Your television, video, Hi-Fi and even telephone lines were possibly going to stop working, and the whole modern world was expected come to a standstill. As it was, our phone line went down before Christmas instead, due, we believe, to the 'wrong kind of snow' in our line box, and I spent New Years Eve afternoon watching TV and wondering if Peter Snow's Millenium bug Swingometer was bug-free. It seemed to be, disappointingly.

Power companies were thought likely to fail, and we'd all be back to the dark ages (about 1975) but worse still, you'd have to have to make sure you could find a good old fashioned pub that pulls it's pints properly - the biggest bug catastrophe was going to be if the electronic pumps stopped working at midnight!

Little do most of the unsuspecting public know, but actually, it still isn't all over. There are a whole series of other dates that may cause complications. The next, approaching fast, is February 29th , as some systems may not be able to cope with the complications of a leap year, in a century year (meaning there shouldn't be one) but a special century year (meaning there should.) I'm not sure I follow it all, so I just hope that the original programmers had at least worked that out.

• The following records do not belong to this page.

{"formula": "ordered Ba2PdTe0.5S0.5", "sg": "Imma, orthorhombic", "xc": "HSE06", "ΔE_mix vs. Imma Ba2PdS and Imma Ba2PdTe [meV per atom]": 33.72}
{"formula": "ordered Ba2PdTe0.25S0.75", "sg": "C2/m, monoclinic", "xc": "PBEsol", "ΔE_mix vs. Imma Ba2PdS and Imma Ba2PdTe [meV per atom]": 13.12}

Q: What does mBEEF give for rhombohedral Cu5Si in R32?
A: The electronic DOS in a window of about ±0.2 eV centered on the Fermi energy is 0.267 states/eV per atom.

Task: estimate the DFT (PBEsol) result for cubic InCd2Ca in Fm-3m (remark: doubtful).
Answer: mean Fermi velocity ⟨v_F⟩ 10.55 10⁵ m/s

It's the sort of technical trivia I know most of my techie friends would have liked!

Just in case I've confused you, there is a Leap day this year. The one day in four years that a girl can propose to you, instead of vice versa, and you'll be stuck behind your office computer, trying to check that it's all still working efficiently. Real pity, now that I've even caught the lovely Philippa Forester referring to spods. Ho hum. Such is the life of a bookish, dull person. Sorry.